As to your actual edit, GNU utilities are not proven to be better than anything, "better" is a subjective term, and therefore cannot be proven. Since you decided to go with "stable", your summary rebuttal doesn't even make sense. None the less, I do not believe that the GNU utilties have been proven to be more stable. Your reference shows that 5 years ago, the GNU utilties were proven to handle random input better, but I don't think that is the same thing as "stable", and is nowhere close to "better". And of course they were only compared to the notoriously bad utilties in proprietary systems, not against any quality software. Personally, I think that paragraph sounds weird now with two seperate and different quality statements, maybe if you want to have information on the quality of GNU utilities we can come up with a whole seperate paragraph just for that info?

Also, you seem to have a very GNU-centric mindset, so please keep in mind that many people consider the GNU utilities to be junk and not worth using at all. In fact, people even go out of their way to create free, secure and reliable alternatives to GNU utilties, see the BSDs for instance, particularly OpenBSD. Remember that your personal opinion of the GNU software is not factual information about GNU software. So if you do want to keep quality information in the article, keep in mind that it will need to contain both points of view. —The preceding unsigned comment was added by Generic Player (talkcontribs) 18:07, August 30, 2005.

The last person to take issue with my edit summaries turned out to be correct, and I issued an apology in a subsequent edit summary.

What you will do = According to the text about GNU utilities, which of the BSDs is singled out in particular as an instance of free, secure and reliable alternatives?

Source information =
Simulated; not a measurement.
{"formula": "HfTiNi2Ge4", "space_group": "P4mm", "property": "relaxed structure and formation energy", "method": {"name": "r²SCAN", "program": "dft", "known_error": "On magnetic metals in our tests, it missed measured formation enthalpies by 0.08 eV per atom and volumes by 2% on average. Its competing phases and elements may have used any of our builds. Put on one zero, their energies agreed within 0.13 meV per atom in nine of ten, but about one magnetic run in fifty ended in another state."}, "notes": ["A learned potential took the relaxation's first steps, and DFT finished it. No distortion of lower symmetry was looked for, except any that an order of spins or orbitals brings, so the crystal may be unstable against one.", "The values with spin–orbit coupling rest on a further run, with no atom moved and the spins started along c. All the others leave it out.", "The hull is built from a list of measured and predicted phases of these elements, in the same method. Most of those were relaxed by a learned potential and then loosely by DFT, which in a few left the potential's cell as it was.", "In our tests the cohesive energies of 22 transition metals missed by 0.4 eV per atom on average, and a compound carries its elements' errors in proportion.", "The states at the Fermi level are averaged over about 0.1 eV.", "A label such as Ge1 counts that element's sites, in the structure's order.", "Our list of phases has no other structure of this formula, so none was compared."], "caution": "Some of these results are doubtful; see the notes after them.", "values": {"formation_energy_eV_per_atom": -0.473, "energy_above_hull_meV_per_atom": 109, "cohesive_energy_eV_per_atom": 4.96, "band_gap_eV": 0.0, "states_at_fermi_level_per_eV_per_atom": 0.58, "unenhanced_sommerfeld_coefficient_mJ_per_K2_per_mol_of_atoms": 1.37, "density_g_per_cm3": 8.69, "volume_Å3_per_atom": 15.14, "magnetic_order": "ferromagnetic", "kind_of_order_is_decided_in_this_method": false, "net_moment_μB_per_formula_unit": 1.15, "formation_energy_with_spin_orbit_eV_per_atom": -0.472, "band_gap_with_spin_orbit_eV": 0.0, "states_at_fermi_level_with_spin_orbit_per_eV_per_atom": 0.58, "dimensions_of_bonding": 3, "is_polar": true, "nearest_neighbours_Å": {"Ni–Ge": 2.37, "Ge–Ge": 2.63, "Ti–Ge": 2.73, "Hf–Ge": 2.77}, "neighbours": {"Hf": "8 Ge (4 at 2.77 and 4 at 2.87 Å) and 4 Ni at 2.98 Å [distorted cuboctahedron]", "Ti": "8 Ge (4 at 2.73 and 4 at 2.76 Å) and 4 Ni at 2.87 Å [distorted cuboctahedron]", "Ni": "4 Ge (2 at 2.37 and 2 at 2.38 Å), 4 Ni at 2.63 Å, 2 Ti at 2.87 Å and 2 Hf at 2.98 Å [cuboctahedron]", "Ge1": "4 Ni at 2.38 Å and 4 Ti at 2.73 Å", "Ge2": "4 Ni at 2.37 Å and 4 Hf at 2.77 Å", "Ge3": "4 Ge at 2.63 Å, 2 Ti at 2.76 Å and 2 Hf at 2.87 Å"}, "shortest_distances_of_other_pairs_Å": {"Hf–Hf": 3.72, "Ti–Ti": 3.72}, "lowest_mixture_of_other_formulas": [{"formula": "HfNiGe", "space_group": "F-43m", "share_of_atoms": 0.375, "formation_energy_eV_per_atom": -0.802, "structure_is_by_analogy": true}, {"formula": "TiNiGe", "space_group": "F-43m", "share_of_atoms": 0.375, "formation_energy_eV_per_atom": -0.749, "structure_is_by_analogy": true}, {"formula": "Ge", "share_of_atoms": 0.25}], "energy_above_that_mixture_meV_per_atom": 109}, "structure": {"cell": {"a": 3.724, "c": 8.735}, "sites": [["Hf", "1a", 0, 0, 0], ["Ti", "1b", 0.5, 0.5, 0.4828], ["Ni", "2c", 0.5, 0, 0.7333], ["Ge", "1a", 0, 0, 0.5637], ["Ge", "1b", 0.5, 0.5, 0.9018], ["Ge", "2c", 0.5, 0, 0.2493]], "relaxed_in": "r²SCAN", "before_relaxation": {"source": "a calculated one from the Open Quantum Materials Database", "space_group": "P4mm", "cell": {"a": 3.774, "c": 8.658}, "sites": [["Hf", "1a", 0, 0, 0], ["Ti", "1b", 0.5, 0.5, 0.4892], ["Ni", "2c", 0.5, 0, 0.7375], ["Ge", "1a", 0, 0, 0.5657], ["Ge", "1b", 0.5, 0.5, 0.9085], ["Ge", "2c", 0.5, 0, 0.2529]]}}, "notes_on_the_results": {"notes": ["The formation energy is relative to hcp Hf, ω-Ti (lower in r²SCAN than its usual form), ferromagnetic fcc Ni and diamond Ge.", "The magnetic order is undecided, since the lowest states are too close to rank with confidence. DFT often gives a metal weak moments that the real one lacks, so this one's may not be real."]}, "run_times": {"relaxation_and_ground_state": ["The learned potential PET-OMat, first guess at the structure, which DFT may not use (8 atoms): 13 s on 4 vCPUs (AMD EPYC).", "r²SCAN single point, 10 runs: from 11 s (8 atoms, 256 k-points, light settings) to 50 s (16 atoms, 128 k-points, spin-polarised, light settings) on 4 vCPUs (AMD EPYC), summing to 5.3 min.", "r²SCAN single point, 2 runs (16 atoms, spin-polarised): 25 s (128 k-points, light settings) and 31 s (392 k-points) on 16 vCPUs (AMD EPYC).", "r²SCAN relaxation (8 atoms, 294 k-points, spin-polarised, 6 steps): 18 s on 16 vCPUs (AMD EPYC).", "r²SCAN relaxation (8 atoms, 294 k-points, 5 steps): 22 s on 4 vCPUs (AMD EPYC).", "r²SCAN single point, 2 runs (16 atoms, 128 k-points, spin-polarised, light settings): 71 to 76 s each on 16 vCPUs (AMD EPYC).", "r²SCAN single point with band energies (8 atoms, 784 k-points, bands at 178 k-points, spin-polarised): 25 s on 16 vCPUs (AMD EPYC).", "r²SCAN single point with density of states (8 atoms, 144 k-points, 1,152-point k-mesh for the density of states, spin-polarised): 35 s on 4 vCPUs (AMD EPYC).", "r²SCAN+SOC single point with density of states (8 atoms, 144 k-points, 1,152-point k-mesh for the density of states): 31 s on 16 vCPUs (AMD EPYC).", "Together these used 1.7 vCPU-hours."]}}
* * *
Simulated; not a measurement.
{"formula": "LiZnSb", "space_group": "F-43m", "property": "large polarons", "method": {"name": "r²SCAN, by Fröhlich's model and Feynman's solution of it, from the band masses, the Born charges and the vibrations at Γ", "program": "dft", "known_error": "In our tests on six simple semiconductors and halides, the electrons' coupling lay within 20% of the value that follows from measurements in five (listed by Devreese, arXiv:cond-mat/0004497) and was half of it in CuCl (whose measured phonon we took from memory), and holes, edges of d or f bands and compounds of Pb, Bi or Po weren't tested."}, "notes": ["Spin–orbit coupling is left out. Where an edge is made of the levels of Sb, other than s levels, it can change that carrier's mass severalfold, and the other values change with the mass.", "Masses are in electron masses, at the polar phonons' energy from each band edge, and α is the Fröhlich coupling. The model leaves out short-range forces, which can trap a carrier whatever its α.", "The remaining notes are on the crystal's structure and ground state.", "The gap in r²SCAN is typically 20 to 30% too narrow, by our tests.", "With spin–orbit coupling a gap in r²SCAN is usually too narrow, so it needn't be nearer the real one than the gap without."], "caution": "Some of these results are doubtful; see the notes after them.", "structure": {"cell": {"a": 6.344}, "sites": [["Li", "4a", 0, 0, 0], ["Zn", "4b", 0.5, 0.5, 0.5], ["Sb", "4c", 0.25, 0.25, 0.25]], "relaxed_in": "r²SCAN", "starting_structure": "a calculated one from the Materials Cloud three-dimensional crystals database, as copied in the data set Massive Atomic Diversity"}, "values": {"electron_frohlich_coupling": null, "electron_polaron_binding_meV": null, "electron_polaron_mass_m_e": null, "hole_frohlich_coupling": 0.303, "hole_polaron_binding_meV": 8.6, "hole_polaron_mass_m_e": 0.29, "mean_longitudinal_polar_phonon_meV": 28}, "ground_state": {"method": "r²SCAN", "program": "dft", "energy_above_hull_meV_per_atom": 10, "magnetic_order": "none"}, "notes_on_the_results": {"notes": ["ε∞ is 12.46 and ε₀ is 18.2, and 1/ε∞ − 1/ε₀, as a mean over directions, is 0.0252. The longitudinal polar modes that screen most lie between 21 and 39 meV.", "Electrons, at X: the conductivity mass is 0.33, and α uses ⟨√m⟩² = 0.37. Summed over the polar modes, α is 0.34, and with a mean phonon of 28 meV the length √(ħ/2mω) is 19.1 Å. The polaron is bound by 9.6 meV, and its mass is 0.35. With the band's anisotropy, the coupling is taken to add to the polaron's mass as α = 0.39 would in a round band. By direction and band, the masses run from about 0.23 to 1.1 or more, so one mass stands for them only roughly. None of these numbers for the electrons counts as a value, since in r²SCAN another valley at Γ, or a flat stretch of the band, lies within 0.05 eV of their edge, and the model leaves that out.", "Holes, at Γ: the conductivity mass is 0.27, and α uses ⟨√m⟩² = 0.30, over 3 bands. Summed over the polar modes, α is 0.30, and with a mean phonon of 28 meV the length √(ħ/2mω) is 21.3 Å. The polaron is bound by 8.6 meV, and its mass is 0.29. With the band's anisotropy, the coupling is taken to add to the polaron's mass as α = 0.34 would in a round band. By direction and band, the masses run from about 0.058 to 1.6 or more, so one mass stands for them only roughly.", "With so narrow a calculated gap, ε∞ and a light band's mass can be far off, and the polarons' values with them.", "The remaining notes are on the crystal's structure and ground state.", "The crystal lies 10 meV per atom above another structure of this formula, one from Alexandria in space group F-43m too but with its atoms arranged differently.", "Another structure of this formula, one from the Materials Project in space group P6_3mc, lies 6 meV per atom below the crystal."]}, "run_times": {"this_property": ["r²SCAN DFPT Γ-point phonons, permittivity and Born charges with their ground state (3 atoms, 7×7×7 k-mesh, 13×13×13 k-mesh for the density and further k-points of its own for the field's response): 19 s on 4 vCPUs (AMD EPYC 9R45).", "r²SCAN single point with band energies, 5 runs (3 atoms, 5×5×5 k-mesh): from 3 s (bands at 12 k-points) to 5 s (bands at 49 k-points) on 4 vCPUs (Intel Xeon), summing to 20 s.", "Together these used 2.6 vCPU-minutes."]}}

Output for this task = OpenBSD